**Exercise**
Reproduce the entries exactly.

**Dataset excerpts**

NaBH4 (P42/nmc), neutral Na vacancy, 24-atom cell / PBEsol / theoretical largest gap near EF: 3.965 eV / theoretical E_LUMO − E_HOMO: 0.791 eV
orthorhombic ScAlNb2O8 (C222, No. 21) / MACE-MPA-0 (machine-learned potential) / polycrystalline shear modulus in the Voigt-Reuss-Hill approximation: 46.06 GPa / VRH Young's modulus: 125.2 GPa / highest Γ-point phonon frequency of the simulation cell: 854.5 cm-1 / mixing enthalpy with respect to I-4m2 AlNbO4 and I-4m2 ScNbO4: 6.450 meV per atom / ν_VRH: 0.359 / longitudinal acoustic velocity (polycrystalline average): 7.095 km s⁻¹
wurtzite BP (P63mc) / PBE+D3(BJ) (remark: doubtful: it includes the strain energy of another functional's geometry) / enthalpy of formation: -0.46 eV atom⁻¹ [lab value: BP (cubic, F-43m): formation enthalpy = -115.5 kJ/mol, or -0.5985 eV/atom (298 K)]
RhNiAs (P4/nmm), neutral Ni vacancy, 24-atom cell, from the pure elements / PBEsol / defect formation enthalpy ΔHf: 0.49 eV
SnS2 (I-42d), (110) surface, 9.5 Å film / RPBE+D3 / theoretical bandgap energy: 1.48 eV [lab value: bulk SnS2 (CdI2 type, P-3m1): band gap = 2.21 eV (indirect, optical absorption)]
orthorhombic ThWB4 (Cmmm, No. 65), Mo_W, 1 in 4 / r2SCAN / average DOS within approximately ±0.4 eV of the Fermi level: 0.310 states/eV per atom
rhombohedral Sn3SiGeC3 (R3m, No. 160) / PET-OMat-S (machine-learned potential) / enthalpy of formation: 0.66 eV atom⁻¹
Na4H3F (P4/mmm), (110) surface, 9.5 Å film / PBEsol+D3(BJ) / E_vac − E_CBM: 0.83 eV
trigonal ordered Ge0.25Si0.75(11-20) surface (P3m1, No. 156), 3.9 Å film, hydrogen-capped / PBE0@PBE / E_vac − E_CBM: 2.04 eV
FeAl, (110) slab, about 8 Å thick, with Rh for the outermost Al / r2SCAN / work function φ: 4.56 eV
cubic Cs2ZrI6(111) surface (Fm-3m, No. 225), 20.0 Å film / r2SCAN / E_vac − E_CBM: 3.70 eV
monoclinic ordered AlP0.25As0.75(010) surface (Cm, No. 8), 9.9 Å film / PBEsol / E_vac − E_CBM: 3.99 eV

DFT results

When a nanosheet of CaZnAsCl (R-3m) (2-layer stack) is calculated with HSE06+D3, the computed lowest direct bandgap is 1.803 eV and the mh* (harmonic average over directions) is 0.226 m_e.
We ran DFT-HSE06 on FeCoNi2 (P-3m1) (remark: doubtful: the run may have ended in a false, metastable or unconverged electronic or spin state) and found that its DOS near EF (about ±0.2 eV) is 0.479 states/eV per atom and its spin polarisation near the Fermi level is -55.16 %.
When a (010)-oriented surface of Hf2WTiO8 (Cmm2) (thickness t = 10.1 Å) is calculated with DFT-r2SCAN (remark: doubtful), the total magnetic moment per atom is 0.1 μB/atom.
When Ca4IrO6 (R-3c) is calculated with DFT-PBEsol, the max. atomic spin moment ms is 0.478 μB. In experiments on it, the ordered moment is 0.42 μB (for Ir, 4 K, neutron powder diffraction).
When bismuth replacing sulfur (site 3 of 3) in Zn5S3Te2 (R3m) (site fraction 1/12) is calculated with DFT-r2SCAN, the unit-cell edge length a is 4.040 Å, the c is 49.84 Å, the avg. dopant–NN distance (4 neighbors) is 2.610 Å and the relative change in mean atomic volume is 2.017 %.
We ran LAK on MgZrTiO5 (C2/m) (remark: doubtful: it includes the strain energy of another functional's geometry) and found that its E_form is -3.4 eV/atom.
We ran DFT-PBEsol on sulfur replacing phosphorus in HgSbP (P3m1) (site fraction 1/24) and found that its DOS near EF (about ±0.4 eV) is 0.331 states/eV per atom.
We ran MS-PBEl on the (100) surface of KP (P212121) (12.0 Å film) (remark: doubtful: the gap is so narrow that the bands may be crossed or inverted) and found that its computed band-gap energy is 0.0 eV.
When LaNi2BiSb (P4/nmm) is calculated with DFT-r2SCAN, the average volume per atom is 21 Å^3/atom.
We ran DFT-r2SCAN on the (100) surface of Ba3Sr (C2/m) (12.2 Å film) and found that its DOS near EF (about ±0.2 eV) is 1.528 states/eV per atom.
We ran SevenNet-0 (machine-learned potential) on RhPtNiAl3 (P4mm) and found that its E_form is -0.9 eV/atom.
When a thin film exposing the (100) face of ScPd5Ag2 (~8 Å thick ({110} of the parent tetragonal lattice), outermost Ag replaced by Zn) is calculated with HSE12, the vacuum work function is 4.3 eV.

According to r2SCAN+rVV10, LiZnPSe4 (#82) has a mean on site force constant (Li) of 45 N/m, a mean on site force constant (Zn) of 102 N/m, a mean on site force constant (P) of 287 N/m and a mean on site force constant (Se) of 133 N/m.
According to r2SCAN+rVV10, RbTbS2 (#166) has a vibrational free energy (50 K) of 29 meV/atom, a vibrational free energy (100 K) of 24 meV/atom, a vibrational free energy (200 K) of 3 meV/atom, a vibrational free energy (298 K) of -29 meV/atom, a vibrational free energy (600 K) of -170 meV/atom and a vibrational free energy (1000 K) of -417 meV/atom.
According to r2SCAN and r2SCAN+rVV10, C18H6Ca3O12 (R-3) has a static dielectric constant of 5.1.
According to HSE06 with spin–orbit coupling, electrons as charge carriers in Sc4SeS5 (#12) has a Seebeck coefficient at 900 K (doping 1e+18 per cm³) of -522 μV/K, a Seebeck coefficient at 900 K (doping 1e+19 per cm³) of -381 μV/K and a Seebeck coefficient at 900 K (doping 1e+20 per cm³) of -185 μV/K.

{"compound": "free-standing (011) slab of polar orthorhombic (Pca21) HfO2 with 8 cation layers", "system": "37 Å² surface cell with 1 × (3 O removed, 2 N substituted in) on each side, polar along [001]", "method": "HSE06 on r2SCAN+rVV10 geometries", "remark": "not checked against measurements; includes the effect of the field from its faces' net charge", "surface excess energy per unit area, averaged over the top and bottom surfaces and referenced to the crystal and free NH3 and H2O at 0 K [J m-2]": 3.389, "total energy referenced to the monoclinic (P21/c) bulk crystal and isolated NH3 and H2O at T = 0 K [meV per cation]": 1054.4}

**Exercise answer**
NaBH4 (P42/nmc), neutral Na vacancy, 24-atom cell / PBEsol / theoretical largest gap near EF: 3.965 eV / theoretical E_LUMO − E_HOMO: 0.791 eV
orthorhombic ScAlNb2O8 (C222, No. 21) / MACE-MPA-0 (machine-learned potential) / polycrystalline shear modulus in the Voigt-Reuss-Hill approximation: 46.06 GPa / VRH Young's modulus: 125.2 GPa / highest Γ-point phonon frequency of the simulation cell: 854.5 cm-1 / mixing enthalpy with respect to I-4m2 AlNbO4 and I-4m2 ScNbO4: 6.450 meV per atom / ν_VRH: 0.359 / longitudinal acoustic velocity (polycrystalline average): 7.095 km s⁻¹
wurtzite BP (P63mc) / PBE+D3(BJ) (remark: doubtful: it includes the strain energy of another functional's geometry) / enthalpy of formation: -0.46 eV atom⁻¹ [lab value: BP (cubic, F-43m): formation enthalpy = -115.5 kJ/mol, or -0.5985 eV/atom (298 K)]
RhNiAs (P4/nmm), neutral Ni vacancy, 24-atom cell, from the pure elements / PBEsol / defect formation enthalpy ΔHf: 0.49 eV
SnS2 (I-42d), (110) surface, 9.5 Å film / RPBE+D3 / theoretical bandgap energy: 1.48 eV [lab value: bulk SnS2 (CdI2 type, P-3m1): band gap = 2.21 eV (indirect, optical absorption)]
orthorhombic ThWB4 (Cmmm, No. 65), Mo_W, 1 in 4 / r2SCAN / average DOS within approximately ±0.4 eV of the Fermi level: 0.310 states/eV per atom
rhombohedral Sn3SiGeC3 (R3m, No. 160) / PET-OMat-S (machine-learned potential) / enthalpy of formation: 0.66 eV atom⁻¹
Na4H3F (P4/mmm), (110) surface, 9.5 Å film / PBEsol+D3(BJ) / E_vac − E_CBM: 0.83 eV
trigonal ordered Ge0.25Si0.75(11-20) surface (P3m1, No. 156), 3.9 Å film, hydrogen-capped / PBE0@PBE / E_vac − E_CBM: 2.04 eV
FeAl, (110) slab, about 8 Å thick, with Rh for the outermost Al / r2SCAN / work function φ: 4.56 eV
cubic Cs2ZrI6(111) surface (Fm-3m, No. 225), 20.0 Å film / r2SCAN / E_vac − E_CBM: 3.70 eV
monoclinic ordered AlP0.25As0.75(010) surface (Cm, No. 8), 9.9 Å film / PBEsol / E_vac − E_CBM: 3.99 eV

DFT results

When a nanosheet of CaZnAsCl (R-3m) (2-layer stack) is calculated with HSE06+D3, the computed lowest direct bandgap is 1.803 eV and the mh* (harmonic average over directions) is 0.226 m_e.
We ran DFT-HSE06 on FeCoNi2 (P-3m1) (remark: doubtful: the run may have ended in a false, metastable or unconverged electronic or spin state) and found that its DOS near EF (about ±0.2 eV) is 0.479 states/eV per atom and its spin polarisation near the Fermi level is -55.16 %.
When a (010)-oriented surface of Hf2WTiO8 (Cmm2) (thickness t = 10.1 Å) is calculated with DFT-r2SCAN (remark: doubtful), the total magnetic moment per atom is 0.1 μB/atom.
When Ca4IrO6 (R-3c) is calculated with DFT-PBEsol, the max. atomic spin moment ms is 0.478 μB. In experiments on it, the ordered moment is 0.42 μB (for Ir, 4 K, neutron powder diffraction).
When bismuth replacing sulfur (site 3 of 3) in Zn5S3Te2 (R3m) (site fraction 1/12) is calculated with DFT-r2SCAN, the unit-cell edge length a is 4.040 Å, the c is 49.84 Å, the avg. dopant–NN distance (4 neighbors) is 2.610 Å and the relative change in mean atomic volume is 2.017 %.
We ran LAK on MgZrTiO5 (C2/m) (remark: doubtful: it includes the strain energy of another functional's geometry) and found that its E_form is -3.4 eV/atom.
We ran DFT-PBEsol on sulfur replacing phosphorus in HgSbP (P3m1) (site fraction 1/24) and found that its DOS near EF (about ±0.4 eV) is 0.331 states/eV per atom.
We ran MS-PBEl on the (100) surface of KP (P212121) (12.0 Å film) (remark: doubtful: the gap is so narrow that the bands may be crossed or inverted) and found that its computed band-gap energy is 0.0 eV.
When LaNi2BiSb (P4/nmm) is calculated with DFT-r2SCAN, the average volume per atom is 21 Å^3/atom.
We ran DFT-r2SCAN on the (100) surface of Ba3Sr (C2/m) (12.2 Å film) and found that its DOS near EF (about ±0.2 eV) is 1.528 states/eV per atom.
We ran SevenNet-0 (machine-learned potential) on RhPtNiAl3 (P4mm) and found that its E_form is -0.9 eV/atom.
When a thin film exposing the (100) face of ScPd5Ag2 (~8 Å thick ({110} of the parent tetragonal lattice), outermost Ag replaced by Zn) is calculated with HSE12, the vacuum work function is 4.3 eV.

According to r2SCAN+rVV10, LiZnPSe4 (#82) has a mean on site force constant (Li) of 45 N/m, a mean on site force constant (Zn) of 102 N/m, a mean on site force constant (P) of 287 N/m and a mean on site force constant (Se) of 133 N/m.
According to r2SCAN+rVV10, RbTbS2 (#166) has a vibrational free energy (50 K) of 29 meV/atom, a vibrational free energy (100 K) of 24 meV/atom, a vibrational free energy (200 K) of 3 meV/atom, a vibrational free energy (298 K) of -29 meV/atom, a vibrational free energy (600 K) of -170 meV/atom and a vibrational free energy (1000 K) of -417 meV/atom.
According to r2SCAN and r2SCAN+rVV10, C18H6Ca3O12 (R-3) has a static dielectric constant of 5.1.
According to HSE06 with spin–orbit coupling, electrons as charge carriers in Sc4SeS5 (#12) has a Seebeck coefficient at 900 K (doping 1e+18 per cm³) of -522 μV/K, a Seebeck coefficient at 900 K (doping 1e+19 per cm³) of -381 μV/K and a Seebeck coefficient at 900 K (doping 1e+20 per cm³) of -185 μV/K.

{"compound": "free-standing (011) slab of polar orthorhombic (Pca21) HfO2 with 8 cation layers", "system": "37 Å² surface cell with 1 × (3 O removed, 2 N substituted in) on each side, polar along [001]", "method": "HSE06 on r2SCAN+rVV10 geometries", "remark": "not checked against measurements; includes the effect of the field from its faces' net charge", "surface excess energy per unit area, averaged over the top and bottom surfaces and referenced to the crystal and free NH3 and H2O at 0 K [J m-2]": 3.389, "total energy referenced to the monoclinic (P21/c) bulk crystal and isolated NH3 and H2O at T = 0 K [meV per cation]": 1054.4}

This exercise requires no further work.